D-Day

Seventy years ago today, the D-Day landings took place.

Let us not forget the role that Bidston Observatory played in the planning of the D-Day invasions. The Observatory’s tide predicting machines — mechanical computers developed since the 1920s by Arthur Doodson and his colleagues — were used to calculate tide tables for the beaches of Normandy and other locations in Northern France.

One of Arthur Doodson's tide predicting machines.

One of Arthur Doodson’s tide predicting machines.

Nor let us forget the staff of the Observatory who operated these machines.
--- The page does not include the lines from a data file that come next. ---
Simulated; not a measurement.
{"formula": "Cs2HgTe2", "space_group": "I4/mmm", "property": "Bader charges", "method": {"name": "r²SCAN+rVV10, with Bader's analysis of the density", "program": "our DFT code", "known_error": "In our tests on over 100 crystals, our DFT code's and VASP's mean charges of an element differed by 0.01 e in the median, and by about 0.3 e at most, in perchlorates, where our DFT code's match a calculation with all the electrons."}, "notes": ["A Bader charge is not an oxidation state: in a salt it's usually smaller, and in an alloy it also counts how the atoms share the space.", "Our own script averages the atoms' charges, and gives any maximum of the density on a bond between two like atoms of a non-metal or metalloid to those atoms.", "The values leave out spin–orbit coupling.", "The remaining notes are on the crystal's structure and ground state.", "The gap in r²SCAN+rVV10 is typically 20 to 30% too narrow, by our tests.", "With spin–orbit coupling a gap in r²SCAN+rVV10 is usually too narrow, so it needn't be nearer the real one than the gap without."], "caution": "The crystal's structure or ground state is in some doubt; see the notes after the results.", "structure": {"cell": {"a": 5.493, "c": 18.121}, "sites": [["Cs", "4e", 0, 0, 0.3516], ["Hg", "2a", 0, 0, 0], ["Te", "4e", 0, 0, 0.1437]], "relaxed_in": "r²SCAN+rVV10", "starting_structure": "a calculated one, made by putting other elements into a structure from the Materials Project or the Crystallography Open Database and relaxing it with the learned potential PET-OMat"}, "values": {"mean_charges_e": {"Cs": 0.79, "Hg": -0.03, "Te": -0.78}, "mean_basin_volumes_Å3": {"Cs": 43.5, "Hg": 41.9, "Te": 60.5}}, "ground_state": {"method": "r²SCAN+rVV10", "program": "our DFT code", "energy_above_hull_meV_per_atom": 80, "magnetic_order": "none"}, "notes_on_the_results": {"notes": ["The basins leave out 9% of the cell, where the density is under 0.001 electrons per bohr³.", "The remaining notes are on the crystal's structure and ground state.", "The crystal lies 80 meV per atom above another structure of this formula, one from our own calculations in space group Ibam."]}, "run_times": {"this_property": ["Our DFT code, r²SCAN+rVV10 single point with Bader charges (5 atoms, 147 k-points): 10 s on 4 vCPUs (Intel Xeon)."]}}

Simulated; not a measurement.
{"formula": "Zr2NiRu", "space_group": "P4/mmm", "property": "plasma frequency and Fermi velocity", "method": {"name": "r²SCAN", "program": "The DFT code and BoltzTraP2 26.3.1", "known_error": "In our tests on 28 metals, its plasma frequencies missed the measured ones by 13% in the median and were mostly too high, most of all in the magnets Fe and FeSn, at 1.7 and 2.6 times the measured."}, "notes": ["BoltzTraP2 interpolated the bands from 2326 irreducible k-points. The sums over the Fermi surface are at 300 K, without spin–orbit coupling. The plasma frequency is Drude's, unscreened. All electrons are taken to have one mean free path λ, which isn't calculated. Correlations that make electrons heavier are left out.", "These are the figures of the magnetic order that is given, and can change much with that order."], "caution": "The crystal's structure or ground state is in some doubt; see the notes after the results.", "structure": {"cell": {"a": 3.243, "c": 6.422}, "sites": [["Zr", "2g", 0, 0, 0.2458], ["Ni", "1c", 0.5, 0.5, 0], ["Ru", "1d", 0.5, 0.5, 0.5]], "relaxed_in": "r²SCAN", "starting_structure": "a calculated one from the Alexandria database"}, "values": {"plasma_frequency_eV": 3.29, "rms_fermi_velocity_1e5_m_per_s": 3.72, "resistivity_times_mean_free_path_1e-16_ohm_m2": 19.4, "lowest_plasma_frequency_eV": 3.27, "highest_plasma_frequency_eV": 3.33, "resistivity_times_mean_free_path_along_best_axis_1e-16_ohm_m2": 17.1, "resistivity_times_mean_free_path_along_worst_axis_1e-16_ohm_m2": 20.7}, "ground_state": {"method": "r²SCAN", "program": "dft", "energy_above_hull_meV_per_atom": 84, "magnetic_order": "antiferromagnetic"}, "notes_on_the_results": {"notes": ["The plasma frequency is 3.27 eV in the ab plane and 3.33 along c, with a root mean square of 3.29. On their own k-mesh, these sums have 0.50 states per eV and atom at the Fermi level.", "The resistivity times λ is 20.7 × 10⁻¹⁶ Ω m² in the ab plane and 17.1 along c, with a harmonic mean of 19.4.", "The remaining notes are on the crystal's structure and ground state.", "Only some starts reach its moments, and DFT often gives such a metal moments that the real one lacks, so this one's may not be real."]}, "run_times": {"this_property": ["r²SCAN single point with band energies, 13 runs (8 atoms, 1,728 k-points, spin-polarised): from 28 s to 43 s (both of those: bands at 581 k-points) on 16 vCPUs (AMD EPYC), summing to 7.8 min.", "BoltzTraP2, band interpolation and Boltzmann transport, 5 runs (8 atoms): from 5 s (10 bands, 65 irreducible k-points) to 43 s (12 bands, 2,326 irreducible k-points) on 4 vCPUs (Intel Xeon), summing to 74 s.", "Together these used 2.2 vCPU-hours."]}}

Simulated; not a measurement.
{"formula": "LiSnRuO4", "space_group": "Imma", "property": "electric field gradients and quadrupole couplings", "method": {"name": "r²SCAN", "program": "dft", "known_error": "In our tests on 74 crystals, none a known magnet or with a U, 83 quadrupole couplings lay typically 10% from the measured ones, but small ones can be far off, and in four salts with nearly degenerate d orbitals Fe's Mössbauer splittings were mostly 1.6 to 3 times too large."}, "notes": ["The gradients are for atoms at rest. Vzz is the tensor's principal value of largest size. A coupling is the size of eQVzz/h, for the isotope's tabulated quadrupole moment Q (Stone, IAEA, INDC(NDS)-0833, 2021). A site's number counts its element's sites in the structure's order.", "Spin–orbit coupling is left out, which can move the gradients at and beside Sn. In our tests it moved some heavy elements' by next to nothing, and Bi's in Bi₂Se₃ by over half.", "The gradients are those of the magnetic state, whose order, uneven filling of the orbitals or slight distortion can give a site a gradient or an asymmetry that the structure's symmetry forbids. Where it makes a site's atoms differ, the largest is given. An NQR line leaves out the hyperfine field of that order, which would split it.", "The remaining notes are on the crystal's structure and ground state.", "Without a U, r²SCAN can turn an insulating oxide or halide with moments into a metal.", "r²SCAN can give a metal moments that are too large, or that the real one lacks, and can choose the wrong order."], "caution": "Some of these results are doubtful; see the notes after them.", "structure": {"cell": {"a": 5.581, "b": 6.332, "c": 9.016}, "sites": [["Li", "4e", 0, 0.25, 0.6315], ["Sn", "4a", 0, 0, 0], ["Ru", "4c", 0.25, 0.25, 0.25], ["O", "8h", 0, 0.0103, 0.2289], ["O", "8i", 0.2426, 0.25, 0.018]], "relaxed_in": "r²SCAN", "starting_structure": "a calculated one from the Alexandria database"}, "values": {"sites": {"Li": {"Vzz_1e21_V_per_m2": -0.12, "asymmetry": 0.29, "Vzz_axis": "along c", "isotope": "7Li", "quadrupole_coupling_size_MHz": 0.118, "highest_NQR_line_MHz": 0.06}, "Sn": {"Vzz_1e21_V_per_m2": -8.3, "asymmetry": 0.8}, "Ru": {"Vzz_1e21_V_per_m2": -13.5, "asymmetry": 0.97, "isotope": "101Ru", "quadrupole_coupling_size_MHz": 150, "highest_NQR_line_MHz": 40.0}, "O1": {"Vzz_1e21_V_per_m2": -3.34, "asymmetry": 0.55, "isotope": "17O", "quadrupole_coupling_size_MHz": 2.07, "highest_NQR_line_MHz": 0.589}, "O2": {"Vzz_1e21_V_per_m2": -4.43, "asymmetry": 0.1, "isotope": "17O", "quadrupole_coupling_size_MHz": 2.74, "highest_NQR_line_MHz": 0.82}}}, "ground_state": {"method": "r²SCAN", "program": "dft", "energy_above_hull_meV_per_atom": 71, "magnetic_order": "ferromagnetic", "kind_of_order_is_decided_in_this_method": false}, "notes_on_the_results": {"notes": ["At Sn, Ru, O1 and O2, a coarser mesh of k-points may change the gradient by up to a quarter, or by 0.04 × 10²¹ V/m² where it is small.", "Where the asymmetry is near 1, Vzz's sign and axis say little.", "The remaining notes are on the crystal's structure and ground state.", "The magnetic order is undecided, since the lowest states are too close to rank with confidence."]}, "run_times": {"this_property": ["r²SCAN single point with electric field gradients, 2 runs (14 atoms, spin-polarised): 35 s (576 k-points) and 64 s (1,152 k-points) on 16 vCPUs (Intel Xeon)."]}}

The ladies in this post-war photograph of the Observatory Staff by the One O’Clock gun are, proceeding clockwise from Valerie Doodson at the front left:
Valerie Doodson née Boyes, Jean Harman née MacFarlane, Dorothy Ainsworth, Eunice Murrell née Heath, Barbara Trueman-Jones, Margaret Lennon née Weston, Margaret Ireland née Wylie, Sylvia Asquith née Brooks, and Olwyn Branscombe.

Observatory staff by the one-o-clock gun

Observatory staff by the one-o-clock gun. Eunice Murrell is the lady at the back.

Eunice Murrell sadly passed away at her home last Saturday, 31 May 2014.